Standard Library: Now open for improvements and suggestions!

0ther wishes from my side (maybe there are other constructs I missed or have been introduced in the meantime):

  1. have a way to get the value of a singleton type (if doable via Macro):
    type T = (1,2,3)
    val t = singletonValue[T] // t = (1, 2, 3)
    
  2. Something more for the compiler I guess but I don’t know what can be done with macros by now. Infer the literal types instead of widening (a bit like const assertions in typescript):
    val i = const(1) // i is of type 1 and not Int
    val t = const((1,2,3)) // t is of type (1, 2, 3) and not (Int, Int, Int)`
    // ideally const would also work when using higher kinded types
    val l = const(List(1,2,3)) // l is of type List[1 | 2 | 3] and not List[Int]
    
  3. a function which makes type transformation from tuple to union easy (without the need to repeat it), something like:
    type u = UnionOf[Key]
    
    where UnionOf could be defined similar to (which results in (x | (y | ..)) which I would like to see flattened for better readability, so (x | y …)
    type UnionOf[T <: Tuple] = T match
      case EmptyTuple => Nothing
      case h *: t     => h | UnionOf[t]
    
  4. ideally UnionOf would be overloaded and would also work for enumtypes, so that I can define:
    enum Z:
      A, B, C, D
    val e = UnionOf[Z] // e is of type (Z.A | Z.B | Z.C | Z.D)
    
  5. a way to decompose a union in a match type (we don’t distribute over union types so that is still a possibility I guess).
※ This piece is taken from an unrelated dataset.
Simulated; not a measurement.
{"material": "amorphous SiO₂/largely crystalline HfO₂ with an oxide layer of 50% Ga and 50% Sn, at 3.6×10¹⁴ cations/cm²", "family": "thinner and thicker dipole layers between amorphous silica and largely crystalline hafnia", "design": {"dopant": "Sn", "codopant": "Ga", "share": 50, "cations": 4}, "added_cations_1e14_per_cm2": {"Ga": 1.81, "Sn": 1.81}, "method": "Learned potentials made this structure. NEP89 quenched the two films, and PET-MAD relaxed them, and then, with every mass set to 25 u, melted the middle of the stack at 5000 K, held it at 3200 K for 4.5 ps, cooled it to 1400 K in 9 ps and then to 100 K, and relaxed it. r²SCAN at 500 eV (PAW, Γ point, dipole correction) then relaxed it for up to 12 steps, towards 0.12 eV/Å. Atoms tagged 0 stayed where the potentials put them, and those tagged 2 moved as one body. The undoped stacks' and crystalline oxides' values were calculated beforehand in the DFT code, with the same PAW files. A threshold shift is the vacuum step of a blank, which is the same stack with a layer of HfO₂, less this stack's. The blank's layer has as many cations as this one. What HSE06 adds to the blank is taken from a blank with eight. No cell was tested for whether bonds still join the silica to the hafnia.", "check_against_measurements": "At this dose the method failed its check. With La, Al and Y, mean shifts from the blank were 0.165 V off, where predicting no shift gives 0.166, though the three came out in the measured order. From the stack with no layer, which wasn't the check's zero, they were 0.05 V off. The measured values were interpolated or scaled from other doses, and the other elements and quantities are unchecked at this one. No measured shift was compared for Ga. No measured shift was compared for Sn.", "limits": "There is no silicon channel, gate metal or fixed charge, and the layer was put at the interface by hand. The potentials have no explicit long-range electrostatics. PET-MAD's energies favour large dipoles more than r²SCAN's do, so it probably exaggerates differences between layers. The slab's free faces can set its gap. The melt's height is fixed by an assumed volume for each oxide, which the added thickness mostly repeats.", "note": "This is one small glass. Its step scatters from glass to glass by 0.6 to 1.2 V, depending on the layer, so only the mean of many is a prediction. A state's shares are as the DFT code divides it among the atoms, and another division would give other shares.", "zero_of_the_shifts": "The blank only adds HfO₂ to HfO₂, which should shift nothing, yet its vacuum step lies 0.21 ± 0.05 V from that of the stack with no layer, for an unknown cause. So the zero of these shifts is unsure by about that much, and those from the blank were mostly more negative than the measured ones.", "threshold_shift_of_all_cells_V": {"mean": 0.028, "standard_error": 0.079, "cells": 119, "mean_from_the_stack_with_no_layer": 0.277}, "r2SCAN": {"vacuum_step_hafnia_less_silica_eV": -1.896, "slab_gap_eV": 3.25, "highest_filled_state_shares": {"O": 0.95, "Si": 0.0, "Hf": 0.04, "Sn": 0.0, "Ga": 0.0}, "lowest_empty_state_shares": {"O": 0.57, "Si": 0.03, "Hf": 0.05, "Sn": 0.34, "Ga": 0.01}, "threshold_shift_V": 0.298, "largest_force_left_eV_per_angstrom": 0.092, "dopants": {"Ga": {"effective_coordination_number": 4.31, "oxygen_bond_angstrom": 1.898, "share_of_its_oxygens_on_Si": 0.14, "share_of_its_oxygens_on_Hf": 0.86}, "Sn": {"effective_coordination_number": 4.43, "oxygen_bond_angstrom": 1.982, "share_of_its_oxygens_on_Si": 0.38, "share_of_its_oxygens_on_Hf": 0.62}}, "Si_O_Si_bridges": 43, "oxygens_on_one_Si": 10, "O_O_bonds": 0}, "structure_from_the_learned_potentials": {"cell_angstrom": [10.5, 10.5, 28.0], "elements": "O O Si O O Si O Si Si O O O Si O O O O O O O O O O Si O O O O O Si Si O Si Si O O O O Si O O O O Si Si O Si Si Si O O Si Si O Si O O O Si O O O Si O Si O O Si O O O Si O O Hf O O O Hf O Hf O O O O O O Hf O O Hf O O O O O Hf O Hf O Hf O Hf O Hf Hf O Hf Hf Hf O Hf O O Hf O O Hf O Hf O Hf O O O O O O O O Hf Hf O Hf O O O O Hf O Hf O O O O O O Sn O Sn O O O Ga Ga", "tags": "10111001000001111011110001100110010111100010001010000010110100100001101012122121121112211211112112221122221222212121212211221221111211122221121211111111111", "positions_angstrom": [[5.244, 5.937, 12.836], [4.267, 9.809, 8.842], [2.182, 2.657, 10.624], [9.718, 2.394, 17.421], [0.762, 2.555, 11.399], [1.011, 0.326, 6.795], [6.202, 9.382, 6.922], [7.956, 0.337, 12.065], [4.406, 6.244, 7.263], [1.91, 1.123, 5.693], [3.037, 5.492, 7.654], [6.726, 3.792, 5.234], [10.164, 8.204, 6.682], [1.205, 6.761, 10.064], [1.451, 8.414, 15.104], [4.78, 8.588, 12.884], [8.756, 3.43, 11.446], [7.624, 4.59, 7.652], [2.236, 9.168, 10.397], [7.162, 0.045, 13.448], [3.312, 2.988, 11.733], [2.655, 1.217, 10.039], [8.337, 10.475, 7.912], [10.288, 6.881, 9.223], [7.386, 8.302, 8.961], [2.026, 3.791, 9.444], [8.218, 9.468, 11.236], [5.408, 3.419, 7.516], [9.9, 5.67, 8.218], [1.557, 7.146, 13.97], [5.954, 4.776, 13.703], [10.489, 1.35, 7.5], [3.357, 1.663, 6.22], [2.26, 7.652, 10.958], [8.288, 2.269, 6.58], [10.08, 3.357, 13.705], [3.806, 7.106, 10.957], [7.834, 4.71, 18.427], [7.819, 8.077, 10.492], [9.252, 4.658, 5.73], [2.946, 2.609, 7.501], [0.332, 9.541, 6.069], [6.521, 7.442, 11.204], [2.288, 4.052, 7.829], [7.985, 3.82, 6.262], [8.599, 2.178, 9.216], [7.711, 2.712, 10.45], [4.647, 9.438, 7.301], [2.778, 10.268, 9.365], [0.233, 6.815, 6.047], [1.908, 10.267, 8.019], [6.268, 4.406, 8.505], [8.918, 1.454, 7.818], [4.84, 5.424, 5.898], [3.927, 2.708, 13.217], [10.433, 8.205, 8.296], [1.804, 7.763, 12.506], [6.561, 3.753, 9.948], [7.622, 9.087, 7.575], [9.122, 7.096, 10.365], [4.16, 0.255, 6.448], [5.475, 5.844, 8.472], [9.908, 2.62, 12.274], [4.175, 7.852, 7.054], [10.364, 5.351, 6.685], [8.543, 8.26, 6.522], [1.026, 4.237, 6.828], [5.096, 7.28, 11.964], [3.036, 3.478, 14.308], [4.233, 2.712, 5.304], [7.075, 1.395, 11.169], [5.255, 3.833, 5.919], [5.782, 9.444, 15.744], [6.628, 0.758, 22.706], [4.414, 2.548, 18.555], [6.631, 4.258, 22.716], [1.377, 0.756, 22.706], [6.517, 2.665, 17.738], [2.672, 9.498, 22.337], [9.708, 7.644, 18.857], [3.281, 6.048, 18.907], [9.398, 2.506, 20.947], [5.12, 0.607, 19.064], [2.719, 1.364, 18.42], [8.079, 7.671, 14.143], [9.07, 7.758, 22.758], [6.676, 6.004, 20.754], [8.169, 2.553, 18.783], [4.064, 1.088, 13.559], [6.673, 9.508, 20.749], [3.151, 4.769, 15.859], [8.2, 0.636, 19.017], [2.337, 7.854, 18.968], [4.995, 7.716, 19.144], [6.677, 2.514, 20.752], [5.53, 4.985, 15.261], [0.032, 2.872, 15.597], [1.425, 6.002, 20.754], [2.675, 2.502, 22.34], [6.629, 7.759, 22.708], [5.369, 9.336, 18.125], [2.723, 4.013, 18.933], [7.924, 9.504, 22.333], [4.145, 9.5, 20.947], [0.011, 0.756, 21.233], [7.925, 2.504, 22.337], [9.756, 4.846, 16.169], [7.925, 6.005, 22.339], [2.674, 6.0, 22.342], [0.01, 7.755, 21.233], [3.818, 7.752, 22.764], [2.126, 9.934, 18.83], [3.823, 4.25, 22.766], [9.17, 9.594, 16.253], [5.259, 7.752, 21.236], [5.44, 3.323, 13.195], [4.147, 6.002, 20.953], [9.259, 9.598, 18.368], [1.377, 7.752, 22.709], [0.014, 4.255, 21.237], [0.151, 6.386, 13.925], [9.424, 5.761, 17.992], [9.069, 0.752, 22.758], [9.396, 9.506, 20.941], [7.561, 4.805, 13.646], [3.817, 0.747, 22.76], [1.427, 2.512, 20.753], [0.848, 9.353, 17.403], [10.391, 4.276, 19.114], [0.346, 0.613, 19.137], [8.885, 5.879, 14.59], [5.264, 4.254, 21.24], [7.914, 6.498, 16.504], [1.173, 2.736, 18.524], [9.36, 1.073, 12.434], [4.15, 2.504, 20.953], [1.423, 9.503, 20.75], [9.073, 4.253, 22.76], [5.259, 0.752, 21.234], [5.174, 4.395, 19.157], [6.057, 4.72, 17.258], [1.38, 4.255, 22.715], [3.498, 9.302, 17.273], [9.397, 6.005, 20.95], [1.618, 3.433, 16.618], [4.4, 5.958, 17.243], [0.596, 1.045, 15.169], [5.308, 10.143, 13.9], [1.885, 6.098, 17.169], [7.554, 8.444, 15.832], [2.765, 6.294, 14.582], [4.384, 3.371, 16.802], [7.32, 8.909, 17.808], [0.386, 9.866, 15.599], [2.167, 7.909, 16.915]]}, "structure_after_r2SCAN": {"cell_angstrom": [10.5, 10.5, 28.0], "elements": "O O Si O O Si O Si Si O O O Si O O O O O O O O O O Si O O O O O Si Si O Si Si O O O O Si O O O O Si Si O Si Si Si O O Si Si O Si O O O Si O O O Si O Si O O Si O O O Si O O Hf O O O Hf O Hf O O O O O O Hf O O Hf O O O O O Hf O Hf O Hf O Hf O Hf Hf O Hf Hf Hf O Hf O O Hf O O Hf O Hf O Hf O O O O O O O O Hf Hf O Hf O O O O Hf O Hf O O O O O O Sn O Sn O O O Ga Ga", "tags": "10111001000001111011110001100110010111100010001010000010110100100001101012122121121112211211112112221122221222212121212211221221111211122221121211111111111", "positions_angstrom": [[5.199, 5.801, 12.714], [4.267, 9.809, 8.842], [2.144, 2.633, 10.588], [9.585, 2.243, 17.285], [0.725, 2.518, 11.364], [1.011, 0.326, 6.795], [6.202, 9.382, 6.922], [7.9, 0.309, 12.028], [4.406, 6.244, 7.263], [1.91, 1.123, 5.693], [3.037, 5.492, 7.654], [6.726, 3.792, 5.234], [10.164, 8.204, 6.682], [1.217, 6.723, 10.016], [1.341, 8.263, 15.005], [4.759, 8.464, 12.827], [8.712, 3.413, 11.412], [7.624, 4.59, 7.652], [2.248, 9.13, 10.373], [7.086, 0.004, 13.401], [3.291, 2.97, 11.669], [2.625, 1.192, 10.03], [8.337, 10.475, 7.912], [10.288, 6.881, 9.223], [7.386, 8.302, 8.961], [1.994, 3.779, 9.43], [8.191, 9.434, 11.23], [5.408, 3.419, 7.516], [9.9, 5.67, 8.218], [1.516, 7.023, 13.856], [5.903, 4.661, 13.613], [10.489, 1.35, 7.5], [3.357, 1.663, 6.22], [2.277, 7.605, 10.895], [8.288, 2.269, 6.58], [10.017, 3.342, 13.637], [3.809, 7.038, 10.862], [7.72, 4.563, 18.252], [7.814, 8.042, 10.483], [9.252, 4.658, 5.73], [2.946, 2.609, 7.501], [0.332, 9.541, 6.069], [6.528, 7.362, 11.169], [2.288, 4.052, 7.829], [7.985, 3.82, 6.262], [8.599, 2.178, 9.216], [7.671, 2.686, 10.426], [4.647, 9.438, 7.301], [2.775, 10.25, 9.359], [0.233, 6.815, 6.047], [1.908, 10.267, 8.019], [6.268, 4.406, 8.505], [8.918, 1.454, 7.818], [4.84, 5.424, 5.898], [3.882, 2.611, 13.136], [10.433, 8.205, 8.296], [1.814, 7.699, 12.438], [6.529, 3.737, 9.941], [7.622, 9.087, 7.575], [9.13, 7.083, 10.367], [4.16, 0.255, 6.448], [5.475, 5.844, 8.472], [9.863, 2.592, 12.213], [4.175, 7.852, 7.054], [10.364, 5.351, 6.685], [8.543, 8.26, 6.522], [1.026, 4.237, 6.828], [5.087, 7.173, 11.885], [2.965, 3.356, 14.219], [4.233, 2.712, 5.304], [7.029, 1.359, 11.117], [5.255, 3.833, 5.919], [5.708, 9.313, 15.632], [6.486, 0.623, 22.558], [4.293, 2.397, 18.406], [6.489, 4.122, 22.568], [1.234, 0.621, 22.558], [6.39, 2.507, 17.617], [2.53, 9.363, 22.189], [9.632, 7.523, 18.748], [3.154, 5.906, 18.781], [9.256, 2.371, 20.799], [4.989, 0.455, 18.917], [2.596, 1.231, 18.264], [8.083, 7.55, 14.022], [8.927, 7.623, 22.61], [6.534, 5.869, 20.606], [8.043, 2.412, 18.656], [3.99, 0.981, 13.442], [6.531, 9.373, 20.601], [3.023, 4.638, 15.756], [8.092, 0.506, 18.902], [2.229, 7.723, 18.833], [4.884, 7.591, 18.995], [6.535, 2.379, 20.604], [5.468, 4.885, 15.161], [-0.08, 2.717, 15.488], [1.282, 5.867, 20.606], [2.533, 2.367, 22.192], [6.486, 7.624, 22.56], [5.276, 9.196, 17.971], [2.589, 3.878, 18.786], [7.782, 9.369, 22.185], [4.003, 9.365, 20.799], [-0.132, 0.621, 21.085], [7.783, 2.369, 22.189], [9.695, 4.719, 16.062], [7.783, 5.87, 22.191], [2.531, 5.864, 22.194], [-0.132, 7.62, 21.085], [3.676, 7.617, 22.616], [2.026, 9.805, 18.696], [3.681, 4.115, 22.618], [9.062, 9.493, 16.112], [5.117, 7.617, 21.088], [5.405, 3.188, 13.151], [4.005, 5.867, 20.806], [9.146, 9.463, 18.238], [1.234, 7.616, 22.561], [-0.129, 4.12, 21.089], [0.135, 6.231, 13.757], [9.313, 5.636, 17.859], [8.927, 0.617, 22.61], [9.254, 9.371, 20.793], [7.506, 4.688, 13.572], [3.675, 0.612, 22.612], [1.285, 2.377, 20.605], [0.733, 9.233, 17.275], [10.251, 4.125, 18.978], [0.234, 0.486, 18.999], [8.875, 5.744, 14.461], [5.122, 4.119, 21.092], [7.928, 6.418, 16.367], [1.049, 2.593, 18.389], [9.296, 1.056, 12.401], [4.007, 2.369, 20.805], [1.281, 9.368, 20.602], [8.93, 4.118, 22.612], [5.116, 0.617, 21.086], [5.043, 4.247, 19.024], [5.932, 4.555, 17.133], [1.238, 4.12, 22.567], [3.391, 9.171, 17.14], [9.255, 5.87, 20.802], [1.506, 3.272, 16.483], [4.274, 5.806, 17.124], [0.484, 0.905, 15.018], [5.236, 10.048, 13.809], [1.752, 5.963, 17.048], [7.489, 8.317, 15.69], [2.724, 6.187, 14.487], [4.278, 3.232, 16.662], [7.236, 8.764, 17.674], [0.285, 9.731, 15.469], [2.059, 7.773, 16.797]]}, "run_times": ["melt and quench of 2 cells with the learned potential PET-MAD, 64 runs (155 atoms): 1,915 to 4,981 s each on 4 vCPUs (AMD EPYC, Intel Xeon).", "r²SCAN relaxation, 128 runs (155 atoms): 108 to 999 s each on 16 vCPUs (AMD EPYC, Intel Xeon).", "HSE06 single point, 4 runs (155 atoms): 549 to 798 s each on 16 vCPUs (AMD EPYC, Intel Xeon)."]}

Currently I mainly want this so that I can abstract over enum entry types in a similar way Z.values can somehow (I want to stay on the type level). Maybe there are other means to already achieve this for enum? Nevertheless, I guess being able to decompose a union via match type would allow to define other type utilities such as typescripts exclude.
2 Likes

Oh one big improvement:
Make a lot more things inline !

Here are a couple examples:

  1. s"Error: Was $inlineableValue, should have been $otherInlineable"
  2. .ordinal on enums: How to inline an enum properly? - Question - Scala Users
  3. Things like tuple.length

Also related:
A way to get varargs as tuples so we can manipulated them at compiletime without using Macros

1 Like
  • PrioritySearchQueue
  • immutable version of LinkedHashMap
4 Likes

Strict zipping

Some form of strict zipping that enforces the things being zipped have the same length. (e.g. Python added a strict argument in 3.10, I often use a custom .zipStrict extension method).

Map.unionWith

.unionWith exists on IntMap and LongMap for some reason but nothing else. I think Swift got this right by requiring you to provide the value collision resolution function to ever “combine” Maps. Unexpected key collisions are so pernicious.

mapAccumulate

A combination of a map and fold is frequently useful.

2 Likes

One of the biggest questions to me is: what kind of compatiblity guarantee should we aim for? I think the standard library could be massively improved if we could rename stuff like Seq#apply, Option#get, Seq#head etc. to unsafeGet etc. It should be possible to do this in a binary compatible way using the targetName annotation, and we can write automatic migrations with scalafix. Cross compilation (if required) can be adressed with compat libraries (think scala-collection-compat). So I think it’s feasible without much breakage, but I’d like to hear others’ opinions.

4 Likes

Agreed, but how do you know how to combine values? In libraries like cats there’s a Monoid typeclass for this, and perhaps we should just include some of the more frequently used cats functionality in the standard library. For example, the standard library needs non-empty collection types so that groupBy’s type can be properly expressed (the values of the returned Map are always non-empty).
Another one I really like is alignCombine from cats. Basically it takes two Maps and combines them: if a key occurs in only one of the inputs, its value is taken from that input, and if it occurs in both, the values are combined.
E. g.

val a = Map(1 -> 1, 2 -> 2)
val b = Map(2 -> 2, 3 -> 3))
a.alignCombine(b) // Map(1 -> 1, 2 -> 4, 3 ->3)`.
``
This once again requires a `Monoid` typeclass to know how to combine them.
2 Likes

EDIT: I think you quoted the wrong thing for what you were responding to :joy:

I think the answer is that the caller just has to provide the combine function, like in LongMap the type definition is:

def unionWith[S >: T](that: LongMap[S], f: (Long, S, S) => S): LongMap[S]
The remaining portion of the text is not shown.